Spread across two of the BALTIC’s vast floors, ‘Present Continuous’ sees the former flour mill’s white open spaces enveloped in darkness to house seven of Omer Fast’s cinematic works.
Drawing inspiration from short fiction, Fast combines multiple narratives to create serpentine tales that delve into both cultural and political taboos. Yet, as they traverse the powerful social themes upon which they pivot, each becomes an intimate portrait, exploring how identity is constructed and performed. Throughout the exhibition, fact and fiction regularly intertwine, cultivating a sense of intrigue that draws the viewer ever deeper in to the distorted world Fast has created. As visitors pursue truth and resolution, the flickering lights of each video installation guide their way; through pitch-black theatres, concealed corridors and hidden rooms, but never towards what they seek. For as Fast has previously said, he prefers his audience to have “productive confusion” rather than clear understanding.
With over four hours of footage on display, most will not get to view each work its entirety. However, because each video is continuously looped with no set arc, and narratives are invariably repeated and reenacted to inflect new meaning, interpretations and conclusions will often be idiosyncratic to each viewing. This is particularly pertinent for ‘Continuity’, a forty-minute fictitious story which recounts the homecoming of a German soldier to his parents and their family home. Projected in a cavernous room, devoid of light, it feels as though you are on the outskirts of reality, perversely gazing back in to spy on the personal trauma of this troubled family. Unease grows as the story repeats, with the couple returning to pick up different men from the train station, who all perform the role of their son. As debauched and sinister acts take place, each recount warps the narrative further, tensions build and it becomes increasingly unclear as to what is unfolding. The recurring drama is then interjected by the appearance of an equivocal camel, which leads the parents to a macabre battlefield that pays homage to Jeff Wall’s ‘Dead Troops Talk’, in what could be considered the climax of the story; though for some it may be the beginning.

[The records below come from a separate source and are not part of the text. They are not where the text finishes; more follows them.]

Calculated properties

* ScSnIO6 (P312), +2.4% biaxial strain in the (0001) plane, other dimensions held: r²SCAN average nearest-neighbor distance 2.005 Å, distance from oxygen to the closest atom in its first coordination shell 1.905 Å, distance from oxygen to the furthest atom in its first coordination sphere 2.145 Å
* ordered Mg0.25Cd0.5Zn0.25O (R3m), sheared by +1.8% between the [0001] and [11-20] axes: HSE06 average nearest-neighbor distance 2.041 Å, distance from oxygen to the closest atom in its first coordination shell 1.946 Å, distance from oxygen to the furthest atom in its first coordination sphere 2.196 Å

With SevenNet-0 (machine-learned potential), we obtain for tetragonal sodium nickel thallium fluoride NaNiTl$_2$F$_6$ (#139) (remark: doubtful) a bulk modulus of 54 GPa.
Simulation summary

At the PBEsol level, tetragonal Ca₂TiGeP₄ [I4̄, No. 82] shows a ρ$_{calc}$ of 3.005 g cm⁻³, an average distance from each atom to its closest neighbor of 2.471 Å, a length of lattice vector a of 6.791 Å, a c-axis lattice parameter of 7.778 Å and a mean bond length between the P site and its 2 nearest neighbours of 2.337 Å.
According to PBEsol, Co$_6$CuAl [P4/mmm] has a calculated E$_g$ of 0.00 eV.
DFT results

Sr₃CaCu₂ (space group C2/m, monoclinic) | r2SCAN meta-GGA | magnetic moment: 0.05 μB/atom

First-principles data

At the r2SCAN level, SrAg₂Ga₂ (space group P4/nmm) shows an absorption of a small sphere in water (400 to 700 nm) of 31 μm²/μm³ and an absorption of a small sphere in water (700 to 1350 nm) of 3.6 μm²/μm³.
At the r2SCAN level, SrCaLaBiO₆ (space group P4̄n2) shows an electrons per atom (filled shells, La 5d) of 1.1, a band centre from the valence band top (filled shells, La 5d) of -2.00 eV, an electrons per atom (filled shells, La 4f) of 0.2, a band centre from the valence band top (filled shells, La 4f) of -0.96 eV, an electrons per atom (filled shells, Bi 6s) of 0.9 and a band centre from the valence band top (filled shells, Bi 6s) of -7.99 eV.
At the r2SCAN level, ScMgPdAg (space group F4̄3m) shows a shear modulus of 31.8 GPa, a Young's modulus of 85.9 GPa, a Poisson ratio of 0.35, a density of 6.60 g/cm³, a hydrostatic bulk modulus of 95.7 GPa and a universal anisotropy index of 0.41.
According to r2SCAN+rVV10, C₁₂H₁₀CdN₂O₄ (space group I4₁22) has an electrons per atom (filled shells, C 2p) of 2.7, a band centre from the valence band top (filled shells, C 2p) of -5.10 eV, an electrons per atom (filled shells, O 2p) of 4.8 and a band centre from the valence band top (filled shells, O 2p) of -2.88 eV.
According to r2SCAN, K₂CoPt₂S₄ (space group C2/m) has a mean Bader basin volume (K) of 22.3 Å³, a mean Bader basin volume (Co) of 12.9 Å³, a mean Bader basin volume (Pt) of 22.6 Å³ and a mean Bader basin volume (S) of 26.7 Å³.
At the r2SCAN level, the Mössbauer hyperfine parameters of 193Ir in Cs₂RbIrO₄ (space group I4̄m2) shows an isomer shift against Ir metal (Ir) of 2.77 mm/s.
At the r2SCAN level, Pd4Pt15Ag (space group P4/mmm) shows a mean interband ε2 from 800 to 2500 nm of 59.
At the r2SCAN level, BaLaCuSi₃ (space group Fmmm) shows a bulk modulus of 74 GPa.
According to r2SCAN+U, SrCa₇Mn₆Cr₂O₂₃ (space group P1) has an energy above hull of 55 meV/atom and a density of 4.56 g/cm³.
According to r2SCAN+rVV10 shifted to the HSE06 gap, C₁₂H₁₁N₅O (space group P2₁) has a refractive index at long wavelengths of 1.84, an electronic permittivity of 3.37, a refractive index at 589 nm of 1.92, a birefringence at long wavelengths of 0.493, a birefringence at 589 nm of 0.567 and a Abbe number of 11.
According to r2SCAN, Sc₄C₂SbS (space group P6̄m2) has a nearest neighbours (Sc–C) of 2.30 Å, a nearest neighbours (Sc–S) of 2.64 Å and a nearest neighbours (Sc–Sb) of 3.08 Å.
At the r2SCAN level, Zr₂Ga (space group P6₃/mmc) shows a resistivity times mean free path along worst axis of 16.6 ×10⁻¹⁶ Ω m².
{"formula": "GeSn2Te3", "sg": "#164", "xc": "optB88-vdW", "volume [Å³ per atom]": 32.4}
{"formula": "MnMoNbTa", "sg": "#44", "xc": "GGA-PBEsol", "volume [Å³ per atom]": 15.1}
{"formula": "HfO4Zr", "sg": "#115", "xc": "vdW-DF3-opt2", "volume [Å³ per atom]": 11.2}
{"formula": "Mo3S2SeTe3", "sg": "Cm", "xc": "r²SCAN+D3(BJ)", "volume [Å³ per atom]": 22.1}
{"formula": "O3PbSr", "sg": "#12", "xc": "r²SCAN", "volume [Å³ per atom]": 16.5, "observed": "O3PbSr (Pnma): volume = 14.54 Å³/atom (diffraction)"}
{"formula": "GeSi4Sn", "sg": "#8", "xc": "GFN1-xTB (tight binding)", "volume [Å³ per atom]": 23.7}
{"formula": "As4Ga4SZn", "sg": "#160", "xc": "PET-OMAD-S (machine-learned potential)", "volume [Å³ per atom]": 22.1}
{"formula": "Al2BGa2P5", "sg": "#160", "xc": "r²SCAN", "volume [Å³ per atom]": 18.7}
{"formula": "Ni2Si2Zr", "sg": "#139", "case": "biaxially strained by +2.4% in the (001) plane", "xc": "HISS", "volume [Å³ per atom]": 13.6, "observed": "unstrained Ni2Si2Zr (I4/mmm): volume = 13.61 Å³/atom (diffraction)"}
{"formula": "HfAuIn", "sg": "F-43m", "case": "-1% biaxial strain in the (001) plane", "xc": "PET-OMat-S (machine-learned potential)", "volume [Å³ per atom]": 22.3}
{"formula": "Al8Sr3Y", "sg": "#156", "xc": "GGA-PBEsol", "volume [Å³ per atom]": 22.1}
{"formula": "Cl2LiO4Sb3", "sg": "#38", "case": "biaxially strained by +2% in the (100) plane", "xc": "r²SCAN", "volume [Å³ per atom]": 17.1}
{"formula": "CaCu4P2", "sg": "#166", "xc": "AM05", "volume [Å³ per atom]": 14.3}
{"formula": "beta-GaS", "xc": "LDA", "volume [Å³ per atom]": 20.7, "observed": "volume = 21.57 Å³/atom (diffraction)"}
{"formula": "AgAu2Zn", "sg": "#123", "xc": "HSE", "volume [Å³ per atom]": 16.7}
{"formula": "B4Ni", "sg": "#166", "case": "biaxially strained by -2% in the (0001) plane", "xc": "r²SCAN", "volume [Å³ per atom]": 7.1}
{"formula": "OsAsSe", "sg": "P21/c", "xc": "PET-MAD-S 1.6 (machine-learned potential)", "volume [Å³ per atom]": 17.9}
{"formula": "Mo2Nb", "sg": "#123", "xc": "LDA", "volume [Å³ per atom]": 15.6}
{"formula": "MoV4W", "sg": "#216", "xc": "r²SCAN", "volume [Å³ per atom]": 14.1}
{"formula": "AlIn3P4", "sg": "#160", "xc": "r²SCAN+SOC", "volume [Å³ per atom]": 24.4}
{"formula": "Br5Rb4Tl", "sg": "#79", "xc": "HSE", "volume [Å³ per atom]": 41.6}
{"formula": "Ga2HfLaPd2", "sg": "#164", "xc": "GGA-PBEsol", "volume [Å³ per atom]": 19.6}
{"formula": "PdPtGeSi", "sg": "Pmc21", "xc": "GGA-PBEsol", "volume [Å³ per atom]": 15.4}
{"formula": "Ba2Bi2O2STe2", "sg": "#12", "xc": "HSE", "volume [Å³ per atom]": 28.5}
{"formula": "Nb5W", "sg": "Cmmm", "xc": "r²SCAN-L", "volume [Å³ per atom]": 17.7}
{"formula": "Ge4HfNb2V4Zr", "sg": "#107", "xc": "r²SCAN", "volume [Å³ per atom]": 15.9}
{"formula": "Mo3Rh", "sg": "Immm", "xc": "HSE", "volume [Å³ per atom]": 15.0}
{"formula": "BrCsF3OTa", "sg": "#1", "xc": "HSE06+D3(BJ)", "volume [Å³ per atom]": 22.2}
{"formula": "LaMn2Ge2N", "sg": "Cmmm", "case": "+1% biaxial strain in the (001) plane", "xc": "r²SCAN", "volume [Å³ per atom]": 16.2}
{"formula": "NiPtTiZn", "sg": "#119", "xc": "vdW-DF-cx", "volume [Å³ per atom]": 13.5}
{"formula": "F6IrRb", "sg": "#166", "xc": "SevenNet-0 (machine-learned potential)", "volume [Å³ per atom]": 17.4}
{"formula": "CuGaSeTe", "sg": "#9", "xc": "LDA", "volume [Å³ per atom]": 23.3}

DFT results

| Crystal | Symmetry | Functional | Result |
|---|---|---|---|
| DyLuNi3P3O | P4/nmm | Meep, on r²SCAN | WGP extinction ratio at 193 nm 37.6 dB; transmission of the wire grid at 193 nm 26 % |
| HgAs<sub>2</sub> | P4<sub>3</sub>2<sub>1</sub>2, tetragonal | phonons at Γ and the response to a field (r²SCAN) | AMSET input static dielectric constant ε<sub>0</sub> 17.5; polar phonon effective energy ħω_eff 9 meV |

Task: estimate the r2SCAN+rVV10 result for TiHfScB6 [P-6m2, hexagonal].
Answer: volume 9.4 Å³ per atom

Task: estimate the r2SCAN+rVV10 result for Au2PbP2 [Cmcm].
Answer: volume 20.8 Å³ per atom
In experiments on it, the volume is 20.64 Å³/atom (diffraction).

Q: What does r2SCAN give for NaAu2Tl [Pmma]?
A: The volume is 23.2 Å³ per atom.

Task: estimate the r2SCAN result for Be2La3P4N11 [P4bm, tetragonal].
Answer: volume 12.3 Å³ per atom

Task: estimate the r2SCAN+rVV10 result for InAlSb2 [I-42d].
Answer: volume 31.7 Å³ per atom

Task: estimate the r2SCAN result for ReZnN3 [R3c, rhombohedral].
Answer: volume 10.9 Å³ per atom

Task: estimate the r2SCANh result for ordered Hg0.5Zn0.5S [I-42d, tetragonal].
Answer: volume 22.4 Å³ per atom

Q: What does r2SCAN+rVV10 give for NbInI3 [P-1, triclinic]?
A: The volume is 33.0 Å³ per atom.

Continuously repeated, the work conveys the inevitable consequences of war indicating that the trauma it inflicts can never be fully resolved.
Continuing the theme of warfare, ‘A Tank Translated’ is a series of interviews with an Israeli tank team exploring the peripheral world view that their vehicle offers and the relationship it has with its environment. All the while, the subtitled translation mutates and redirects their meaning. Shown on small television screens, they illuminate a dark corridor that leads to a further room where ‘Spring’ is being displayed. Commissioned particularly for this exhibition it expands the fictional world of ‘Continuity’ and is presented across five screens that provide counter-shots, and serve to tell overlapping narratives that move back and forth through time. Furthering the themes of loss and recovery, new characters are introduced that lend scope to Fast’s portrait of a family debased by perversion.
‘CNN Concatenated’ is the only work not displayed in darkness. Displayed just outside of the rest of the exhibition, it draws on a ten thousand-word database of recordings from CNN in order to create a monologue with shifting undertones of emotion. Following four adult film performers over a twenty-four hour period, ‘Everything that Rises Must Converge’ undermines the facade of a porn star by presenting a banal portrait of their day. ‘Looking Pretty For God’ delves into the working lives of funeral directors as they describe how they prepare the deceased for viewing, juxtaposing the audio interviews with footage of children at a photo shoot to create conflicting connotations that disconcerts the mind.
Commanding a huge space, ‘5,000 Feet is the Best’ is arguably the most compelling piece in the exhibition. Elegantly shot, it shows a reenactment of an interview Fast conducted with a US military drone pilot in a Las Vegas hotel room. Donning a flight suit every day and entering a shipping container in the middle of the Nevada desert, Fast explores the role the pilot performs as the camera provides aerial shots of Las Vegas and an idyllic American town, slowly zooming in like an incoming missile. Fascinating in its own right, the dialogue wanders to fictional stories that play out on screen, which covertly replace confidential topics that the pilot did not want disclosed. Like his other work, Fast manipulates time and representation to confound conventional structures. In an era where the visual image has come to dominate society, his work reveals the capricious nature of this reliance and the tenuous divide between representation and reality.